I took the camera with me today, hoping to snap a shot of a picturesque schoolhouse-turned-residence just outside of town. When I reached the house, the picture was obviously out of the question. The lovely maple trees which border the property are lush enough to obscure the drama of the house; the inconvenient angle of the sunrise botched the rest of it. Throughout the remainder of my ride I realized that most picture-worthy properties face the west (I suppose most of us are preconditioned to think we have more time, or a greater need, for aesthetics at the end of the day -- sunset -- than we do at its beginning). There are ways to compensate for shooting into the sun, but few of them result in anything especially attractive. And they all require more work than I was prepared to do on a ride.
I mulled over my usual bevy of preoccupations, obsessions and anxieties, including, in no particular order, mortality, the ethical dilemmas facing my children's generation, peak oil, what constitutes a desirable perspective, etc. The body eventually reaches a point where the energy that generates questions is harnessed for locomotion. The mind slips into a pleasantly befuzzled state, and consciousness is alerted only occasionally, either by unusual sights or, in my case, smells.
I've sometimes thought my sense of smell is a shade too acute. We had a rodent problem in our first house, which a little poison quickly took care of. Less than a year later I knew we had to deal with the problem again, because I could smell them (mice pee everywhere).

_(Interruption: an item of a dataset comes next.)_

Crystal, Space group, Theory, Remark, Excess enthalpy over a mechanical mixture of P3m1 Mg2Zn4SSe5 and P3m1 Mg2Cd4SSe5 [meV atom⁻¹]
Mg2Zn3CdSSe5, P3m1, DFT-PBEsol, doubtful: it includes the strain energy of another functional's geometry, 13.74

Age and palate abuse has certainly dulled this sense, but I'm still sensitive. While riding, if a car passes me in either direction I can usually tell whether or not the rider has shampooed. Then there's smoker's fug, which is hardly noteworthy. There's a scene in 84 Charlie MoPic where a new Lieutenant is berated by his seasoned grunts for lighting up in the field. "Charlie can smell cigarette smoke from a mile away," or something to that effect.
Today one of the smells to catch me off-guard was strawberries. The season is ending, so there are berries rotting in their patches -- a sickly smell I was happy to leave downwind.
Distance: 17.7 kms in 54 minutes, concluding with a sore keister. Kinda humbling when I think my friend Scott is doing 100 kms in a windy day like yesterday. I'd like to work up to a century, but since I replaced my stem I've been getting saddle-weary, and haven't yet figured out the right adjustment.